That said, overall demand conditions remained relatively muted amid ongoing reports of a general market slowdown. Meanwhile, the downturn in international demand for Irish manufactured goods was sustained and strengthened since December.

Irish goods producers reportedly cut output to adjust for weak demand conditions and subsequently, for the seventh time in eight months, Irish production volumes contracted in January.

To reflect falling orders and lower output, firms cut back purchasing activity for the fifth consecutive month in January. By contrast there was a sustained and solid accumulation in pre-production inventories.

January survey data again displayed evidence of spare capacity in Ireland’s manufacturing sector. Against a backdrop of subdued demand, firms focused on working through existing orders and building up stocks of finished products.
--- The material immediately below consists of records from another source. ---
When the (10-12) surface of ScZr2N3 (P-3m1) (ending in ScZr2N3 over ScZr2N3) is calculated with r2SCAN, the workfunction is 2.02 eV.
We ran r2SCAN on a neutral As-site vacancy (V_As) in Zn2Si2As3P (C2) (4c site (0.25, 0.76, 0.26), under As-rich conditions) and found that its formation energy of the unrelaxed defect is 3.57 eV and its change in total magnetic moment is 1 μB.
When the (001) facet of magnesium tin germanide (Mg6Sn2Ge) (Immm) (outermost layer a half-occupied layer of Mg2Ge, subsurface Mg2Sn, from the bulk band edges) is calculated with HSE06, the electron affinity (EA) is 3.26 eV.
We ran r2SCAN on an AlPO4·2H2O(10-1) slab (P21/c) (outermost layer H (out of OH), subsurface O (out of AlPO3H), H, O (out of OH), H (out of OH), O, AlPO2H (out of AlPO3H), OH, O (out of OH) and AlPO3H) and found that its perpendicular relaxation of the outermost hydrogen atoms away from the slab's central plane is -0.54 Å.
When a pair made of interstitial H and Y on the Ge site (H_i–Y_Ge) in quartz-type germanium dioxide is calculated with HSE06 (remark: the host may rearrange around Y_Ge–H_i(+2); Y_Ge can rearrange into a lower defect; the host may rearrange around Y_Ge(+1)), the E_bind for Y_Ge• + H_i• -> (Y_Ge–H_i)•• (> 0 is attractive) is 0.68 eV.
We ran r2SCAN with HSE06 band edges on Cl on the O site (Cl_O) in strontium peroxide (C2/c) and found that its N_unpaired (q = +1) is 0.00, its N_unpaired (q = 0) is 1 and its N_unpaired (q = -1) is 0.00.
When the (20-1) surface of Sc2Cu2Zn3 (C2/m) (ending in half a plane of Sc over Sc and, on the other side, ending in half a plane of Sc over Zn) is calculated with r2SCAN, the average surface formation energy is 1.53 J m⁻² and the mean direction-averaged surface stress (tensile positive) is 1.1 N/m.
When a random alloy of Mg0.714Zn0.286V2O6 (C2/m) is calculated with r2SCAN, the average Mg–O nearest-neighbor distance is 2.13 Å and the average Zn–O nearest-neighbor distance is 2.13 Å.
We ran r2SCAN with HSE06 band edges on N on the O site (N_O) in K2Ge(IO3)6 (R-3) (Wyckoff site 18f, x = 0.08, y = 0.16, z = 0.1) and found that its zero-phonon line energy E_ZPL for capture of an electron by the defect with charge 0 is 2.70 eV, its Franck–Condon relaxation energy on electron trapping by the 0 charge state is 1.23 eV, its average phonon energy for electron capture in charge state 0 is 48 meV, its lower limit on the Huang–Rhys factor for electron capture by a center of charge 0 is 25.6, its classical barrier for nonradiative electron capture in the 0 charge state is 0.43 eV and its photoluminescence peak energy for radiative recombination of a conduction-band electron with the defect in charge state 0 is 1.46 eV.
We ran r2SCAN on the (001) facet of magnesium zinc selenide (MgZn3Se4) (I-42m) (outermost layer a half-occupied layer of Zn, subsurface 2 Se, from the bulk band edges) and found that its electron affinity (EA) is 3.69 eV.
We ran r2SCAN on hexagonal zirconium monoxide (P-62m) and found that its volume per atom is 12.9 Å³ per atom. Measurements on ZrO (Fm-3m) find a volume of 12.33 Å³/atom (diffraction).
We ran r2SCAN+rVV10 with HSE06 band edges on interstitial Cu (Cu_i) in actinium chloride (P63/m) (in the growth limit that most favours this defect) (remark: further charges may be stable) and found that its formation energy (E_F = E_g/2) is 1.27 eV.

There was a reduction in backlogs for a ninth month in a row, and one that was sharp overall and the steepest since June 2020. Meanwhile, post-production inventories accumulated for the seventh successive month and at the second fastest pace in survey history.
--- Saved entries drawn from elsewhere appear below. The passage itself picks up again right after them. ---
Simulation summary

| Crystal | Space group | Case | Method | Remark | Result |
|---|---|---|---|---|---|
| triclinic BaAg₂SiS₃Se | P1 | - | MACE-MPA-0 (machine-learned potential) | - | volume 24 Å³/atom |
| tetragonal In₄GaP₅ | I4̄ | - | SevenNet-l3i5+D3(BJ) (machine-learned potential) | - | K0 62 GPa |
| tetragonal Co₅Cu₂Ag₇ | P4/mmm | - | PBEsol | - | E_f 0.4 eV per atom |
| monoclinic Bi₃AsS₃ | P2₁/m | - | PBEsol | - | K0 46 GPa |
| C14H22CuN4 | P-1 | - | r2SCAN+D3(BJ) | - | magnetization M 0.0 μB per atom |
| orthorhombic ZnGaSnAs₃ | Imm2 | - | PBEsol | - | E_f -0.2 eV per atom |
| cubic As₄GeS₈ | F4̄3m | - | PBEsol | - | E_f -0.2 eV per atom |
| monoclinic W₂ReSSe₅ | Cm | -3% equibiaxial strain in (001) | rev-vdW-DF2 | - | computed electronic band gap 0.0 eV |
| monoclinic C₂H₆Zn | P2₁/c | under an applied pressure of 3 GPa | r2SCAN+D3(BJ) | - | computed electronic band gap 4.4 eV |
| tetragonal Mn₃FeAl₄ | P4/mmm | -1.5% [001] uniaxial strain | MGGAC | - | density of states N(E) averaged over approximately EF ± 0.2 eV 0.617 states/eV per atom; spin polarization near the Fermi level -41.32 %; maximum local spin moment 3.200 μB |
| rhombohedral Ag₃Au₃Sn₂ | R3m | with the lattice vectors of Ag₃Cu₃Sn₂ | PBEsol | - | density of states N(E) averaged over approximately EF ± 0.2 eV 0.246 states/eV per atom |
| monoclinic CsCdInP₂ | C2/m | - | r2SCAN | - | volume 31 Å³/atom |
| monoclinic BaHfAsPO₈ | Cm | +0.8% equibiaxial strain in (100) | PBEsol | - | computed electronic band gap 4.3 eV |
| rhombohedral LiIBr₂ | R3̄m | - | r2SCAN | - | harmonic mean of the directional hole effective masses 1.061 m_e |
| Pb2MgSn2Te5 | R-3m | - | TPSS | doubtful: it includes the strain energy of another functional's geometry | E_f -0.5 eV per atom |
| Ag2ZnGeS2Se2 | Fmm2 | - | MACE-MPA-0+D3(BJ) (machine-learned potential) | - | volume 23 Å³/atom |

Simulation summary

Calculations on RbNaPoCl6 in P312 with r2SCAN+rVV10 yield an electron DOS mass mde of 2.6 m_e, an effective density of states at the conduction band edge at room temperature of 1.1e+20 cm^-3, an energy of the next conduction band above the lowest one of 0.19 eV, a hole effective mass mh* of 25 m_e, a valence band DOS mass of 25 m_e and an effective DOS Nv (T = 300 K) of 3.1e+21 cm^-3.
Calculations on CaFeOSe in Cmc2_1, no. 36 with DFT (r2SCAN) yield an electron DOS mass mde of 4.9 m_e, an effective density of states at the conduction band edge at room temperature of 2.7e+20 cm^-3, a gap to the next-higher conduction band in the same spin channel of 0.19 eV, a hole effective mass mh* of 25 m_e, a valence band DOS mass of 26 m_e and an effective DOS Nv (T = 300 K) of 3.4e+21 cm^-3.
With r2SCAN+rVV10, we obtain for K5OI2Br in Immm, no. 71 an electron DOS mass mde of 0.39 m_e, an effective density of states at the conduction band edge at room temperature of 6.2e+18 cm^-3, an energy of the next conduction band above the lowest one of 1.52 eV, a hole effective mass mh* of 2.0 m_e, a valence band DOS mass of 6.7 m_e and an effective DOS Nv (T = 300 K) of 4.4e+20 cm^-3.
Calculations on Mg3BN3 in P6_3/m, no. 176 with DFT (r2SCAN) yield an electron DOS mass mde of 0.33 m_e, an effective density of states at the conduction band edge at room temperature of 4.8e+18 cm^-3, an energy of the next conduction band above the lowest one of 1.43 eV, a hole effective mass mh* of 2.2 m_e, a valence band DOS mass of 5.4 m_e and an effective DOS Nv (T = 300 K) of 3.1e+20 cm^-3.
Calculations on Sr3PbBr6Cl2 in C2/m, no. 12 with r2SCAN+rVV10 yield an electron DOS mass mde of 1.3 m_e, an effective density of states at the conduction band edge at room temperature of 3.6e+19 cm^-3, an energy of the next conduction band above the lowest one of 0.40 eV, a hole effective mass mh* of 2.2 m_e, a valence band DOS mass of 2.7 m_e and an effective DOS Nv (T = 300 K) of 1.1e+20 cm^-3.
Calculations on CsSmW2O8 in P-3m1, no. 164 with DFT (r2SCAN) yield an electron DOS mass mde of 2.4 m_e, an effective density of states at the conduction band edge at room temperature of 9.2e+19 cm^-3, an energy of the next conduction band above the lowest one of 0.00 eV, a hole effective mass mh* of 5.4 m_e, a valence band DOS mass of 12 m_e and an effective DOS Nv (T = 300 K) of 1.1e+21 cm^-3.
Calculations on Ba2ThPoO6 in R-3, no. 148 with DFT (r2SCAN) yield an electron DOS mass mde of 2.5 m_e, an effective density of states at the conduction band edge at room temperature of 9.8e+19 cm^-3, an energy of the next conduction band above the lowest one of 0.26 eV, a hole effective mass mh* of 0.65 m_e, a valence band DOS mass of 1.3 m_e and an effective DOS Nv (T = 300 K) of 3.7e+19 cm^-3.
Calculations on C7H11NO3S in Cc, no. 9 with r2SCAN+rVV10 yield an electron DOS mass mde of 1.7 m_e, an effective density of states at the conduction band edge at room temperature of 5.7e+19 cm^-3, an energy of the next conduction band above the lowest one of 0.17 eV, a hole effective mass mh* of 5.8 m_e, a valence band DOS mass of 9.1 m_e and an effective DOS Nv (T = 300 K) of 6.9e+20 cm^-3.
With r2SCAN+rVV10, we obtain for CsMg4P3 in P4/mmm, no. 123 an electron DOS mass mde of 0.39 m_e, an effective density of states at the conduction band edge at room temperature of 6.1e+18 cm^-3, an energy of the next conduction band above the lowest one of 0.66 eV, a hole effective mass mh* of 1.4 m_e, a valence band DOS mass of 3.4 m_e and an effective DOS Nv (T = 300 K) of 1.5e+20 cm^-3.
Calculations on KLiCa2Cl6 in R3, no. 146 with r2SCAN+rVV10 yield an electron DOS mass mde of 0.47 m_e, an effective density of states at the conduction band edge at room temperature of 8.1e+18 cm^-3, an energy of the next conduction band above the lowest one of 0.46 eV, a hole effective mass mh* of 7.3 m_e, a valence band DOS mass of 14 m_e and an effective DOS Nv (T = 300 K) of 1.3e+21 cm^-3.
Calculations on CsNaHfO3 in Cmcm, no. 63 with DFT (r2SCAN) yield an electron DOS mass mde of 0.48 m_e, an effective density of states at the conduction band edge at room temperature of 8.4e+18 cm^-3, an energy of the next conduction band above the lowest one of 0.68 eV, a hole effective mass mh* of 2.1 m_e, a valence band DOS mass of 3.7 m_e and an effective DOS Nv (T = 300 K) of 1.8e+20 cm^-3.
With DFT (r2SCAN), we obtain for BaRu2O6 in Pbam, no. 55 an electron DOS mass mde of 5.5 m_e, an effective density of states at the conduction band edge at room temperature of 3.2e+20 cm^-3, a gap to the next-higher conduction band in the same spin channel of 0.00 eV, a hole effective mass mh* of 2.1 m_e, a valence band DOS mass of 3.3 m_e and an effective DOS Nv (T = 300 K) of 1.5e+20 cm^-3.
Calculations on Am4OBr6 in P6_3mc, no. 186 with r2SCAN+rVV10 yield an electron DOS mass mde of 0.17 m_e, an effective density of states at the conduction band edge at room temperature of 1.8e+18 cm^-3, a gap to the next-higher conduction band in the same spin channel of 0.57 eV, an energy separation to the opposite-spin conduction band minimum of 0.62 eV, a hole effective mass mh* of 19 m_e and a valence band DOS mass of 6.6 m_e.
With r2SCAN+rVV10, we obtain for Tl(IO3)3 in R-3, no. 148 an electron DOS mass mde of 1.6 m_e, an effective density of states at the conduction band edge at room temperature of 4.9e+19 cm^-3, an energy of the next conduction band above the lowest one of 0.61 eV, a hole effective mass mh* of 5.2 m_e, a valence band DOS mass of 11 m_e and an effective DOS Nv (T = 300 K) of 8.9e+20 cm^-3.
With r2SCAN+rVV10, we obtain for Cu2MgBr4 in I-42m, no. 121 an electron DOS mass mde of 0.28 m_e, an effective density of states at the conduction band edge at room temperature of 3.7e+18 cm^-3, an energy of the next conduction band above the lowest one of 1.69 eV, a hole effective mass mh* of 2.8 m_e, a valence band DOS mass of 4.6 m_e and an effective DOS Nv (T = 300 K) of 2.5e+20 cm^-3.
With r2SCAN+rVV10, we obtain for Ba2SbO2SI in P2_1/m, no. 11 an electron DOS mass mde of 1.9 m_e, an effective density of states at the conduction band edge at room temperature of 6.7e+19 cm^-3, an energy of the next conduction band above the lowest one of 0.68 eV, a hole effective mass mh* of 2.1 m_e, a valence band DOS mass of 3.2 m_e and an effective DOS Nv (T = 300 K) of 1.4e+20 cm^-3.
Calculations on C25H32F6NO2PRu in P1, no. 1 with r2SCAN+rVV10 yield an electron DOS mass mde of 4.6 m_e, an effective density of states at the conduction band edge at room temperature of 2.5e+20 cm^-3, an energy of the next conduction band above the lowest one of 0.21 eV, a hole effective mass mh* of 32 m_e, a valence band DOS mass of 16 m_e and an effective DOS Nv (T = 300 K) of 1.7e+21 cm^-3.
Calculations on LiTlNpSe3 in Cmcm, no. 63 with r2SCAN+rVV10 yield an electron DOS mass mde of 3.9 m_e, an effective density of states at the conduction band edge at room temperature of 1.9e+20 cm^-3, a gap to the next-higher conduction band in the same spin channel of 0.05 eV, an energy separation to the opposite-spin conduction band minimum of 1.00 eV, a hole effective mass mh* of 2.3 m_e and a valence band DOS mass of 2.5 m_e.
With r2SCAN+rVV10, we obtain for UHBr6 in P-1, no. 2 an electron DOS mass mde of 16 m_e, an effective density of states at the conduction band edge at room temperature of 1.6e+21 cm^-3, a gap to the next-higher conduction band in the same spin channel of 0.07 eV, a valence band DOS mass of 27 m_e, an effective DOS Nv (T = 300 K) of 3.5e+21 cm^-3 and a separation of the two highest valence bands in the VBM spin channel of 0.29 eV.
Calculations on Li2TlInS4 in I-4, no. 82 with DFT (r2SCAN) yield an electron DOS mass mde of 0.36 m_e, an effective density of states at the conduction band edge at room temperature of 5.3e+18 cm^-3, an energy of the next conduction band above the lowest one of 1.85 eV, a hole effective mass mh* of 1.1 m_e, a valence band DOS mass of 2.1 m_e and an effective DOS Nv (T = 300 K) of 7.9e+19 cm^-3.
Calculations on CsBaZnBr5 in C2/c, no. 15 with r2SCAN+rVV10 yield an electron DOS mass mde of 0.43 m_e, an effective density of states at the conduction band edge at room temperature of 7.1e+18 cm^-3, an energy of the next conduction band above the lowest one of 0.80 eV, a hole effective mass mh* of 6.0 m_e, a valence band DOS mass of 7.3 m_e and an effective DOS Nv (T = 300 K) of 4.9e+20 cm^-3.
With r2SCAN+rVV10, we obtain for Rb2PaPu2Se6 in C2/m an electron DOS mass mde of 12 m_e, an effective density of states at the conduction band edge at room temperature of 1e+21 cm^-3, a gap to the next-higher conduction band in the same spin channel of 0.00 eV, a valence band DOS mass of 13 m_e, an effective DOS Nv (T = 300 K) of 1.1e+21 cm^-3 and a separation of the two highest valence bands in the VBM spin channel of 0.66 eV.
With DFT (r2SCAN), we obtain for Sr4O3F2 in C2/m, no. 12 an electron DOS mass mde of 0.53 m_e, an effective density of states at the conduction band edge at room temperature of 9.7e+18 cm^-3, an energy of the next conduction band above the lowest one of 1.48 eV, a hole effective mass mh* of 4.3 m_e, a valence band DOS mass of 8.2 m_e and an effective DOS Nv (T = 300 K) of 5.9e+20 cm^-3.
Calculations on RbCoMnCl6 in P1, no. 1 with r2SCAN+U+rVV10 yield an electron DOS mass mde of 8.2 m_e, an effective density of states at the conduction band edge at room temperature of 5.8e+20 cm^-3, a gap to the next-higher conduction band in the same spin channel of 2.25 eV, a hole effective mass mh* of 8.7 m_e, a valence band DOS mass of 8.2 m_e and an effective DOS Nv (T = 300 K) of 5.9e+20 cm^-3.
With r2SCAN+rVV10, we obtain for Pb4As2S6ICl in Pmn2_1, no. 31 an electron DOS mass mde of 1.4 m_e, an effective density of states at the conduction band edge at room temperature of 4e+19 cm^-3, an energy of the next conduction band above the lowest one of 0.00 eV, a hole effective mass mh* of 0.65 m_e, a valence band DOS mass of 1.5 m_e and an effective DOS Nv (T = 300 K) of 4.4e+19 cm^-3.
With r2SCAN+rVV10, we obtain for C3H4N4 in P2_1/c, no. 14 an electron DOS mass mde of 4.8 m_e, an effective density of states at the conduction band edge at room temperature of 2.7e+20 cm^-3, an energy of the next conduction band above the lowest one of 0.00 eV, a hole effective mass mh* of 2.5 m_e, a valence band DOS mass of 2.6 m_e and an effective DOS Nv (T = 300 K) of 1.1e+20 cm^-3.
With r2SCAN+rVV10, we obtain for K2BiNpS4 in P2/m, no. 10 an electron DOS mass mde of 0.85 m_e, an effective density of states at the conduction band edge at room temperature of 2e+19 cm^-3, a gap to the next-higher conduction band in the same spin channel of 0.02 eV, a hole effective mass mh* of 12 m_e, a valence band DOS mass of 9.6 m_e and an effective DOS Nv (T = 300 K) of 7.5e+20 cm^-3.
Calculations on CsBaVF6 in Imma, no. 74 with r2SCAN+U yield an electron DOS mass mde of 28 m_e, an effective density of states at the conduction band edge at room temperature of 3.7e+21 cm^-3, a gap to the next-higher conduction band in the same spin channel of 1.21 eV, a hole effective mass mh* of 39 m_e, a valence band DOS mass of 26 m_e and an effective DOS Nv (T = 300 K) of 3.2e+21 cm^-3.
Calculations on C7H10ClN in Pca2_1, no. 29 with r2SCAN+rVV10 yield an electron DOS mass mde of 4.1 m_e, an effective density of states at the conduction band edge at room temperature of 2.1e+20 cm^-3, an energy of the next conduction band above the lowest one of 0.00 eV, a hole effective mass mh* of 4.3 m_e, a valence band DOS mass of 5.0 m_e and an effective DOS Nv (T = 300 K) of 2.8e+20 cm^-3.
With r2SCAN+rVV10, we obtain for K2CeCu2Se4 in C2/m, no. 12 an electron DOS mass mde of 25 m_e, an effective density of states at the conduction band edge at room temperature of 3.1e+21 cm^-3, an energy of the next conduction band above the lowest one of 0.01 eV, a hole effective mass mh* of 1.3 m_e, a valence band DOS mass of 4.1 m_e and an effective DOS Nv (T = 300 K) of 2.1e+20 cm^-3.
Calculations on CaYInBr6 in P-31c, no. 163 with r2SCAN+rVV10 yield an electron DOS mass mde of 2.7 m_e, an effective density of states at the conduction band edge at room temperature of 1.1e+20 cm^-3, an energy of the next conduction band above the lowest one of 0.00 eV, a hole effective mass mh* of 0.80 m_e, a valence band DOS mass of 0.76 m_e and an effective DOS Nv (T = 300 K) of 1.7e+19 cm^-3.
Calculations on Cs2RbCdF5 in Immm, no. 71 with DFT (r2SCAN) yield an electron DOS mass mde of 0.48 m_e, an effective density of states at the conduction band edge at room temperature of 8.4e+18 cm^-3, an energy of the next conduction band above the lowest one of 1.26 eV, a hole effective mass mh* of 2.0 m_e, a valence band DOS mass of 9.3 m_e and an effective DOS Nv (T = 300 K) of 7.1e+20 cm^-3.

It was the second successive month where Irish manufacturing firms added to their workforce numbers. That said, the rate of job-creation was weaker than seen in most months over the past two years.

Another advancement came from a renewed improvement in vendor performance. The latest improvement was the most pronounced since July 2013, and followed a 38-month sequence of consecutive deterioration.

Concurrently, inflationary pressures cooled in January, as indicated by rates of input cost and output price inflation sinking to 24- and 22-month lows respectively. That said in both cases rates were stronger than their historical averages. Reportedly high energy and supplier prices continued to add to average cost burdens.

However, optimism persisted across the sector. In fact, the overall degree of confidence was the strongest since last February amid hopes for a general market improvement. That said, some concerns about the current inflationary environment remained.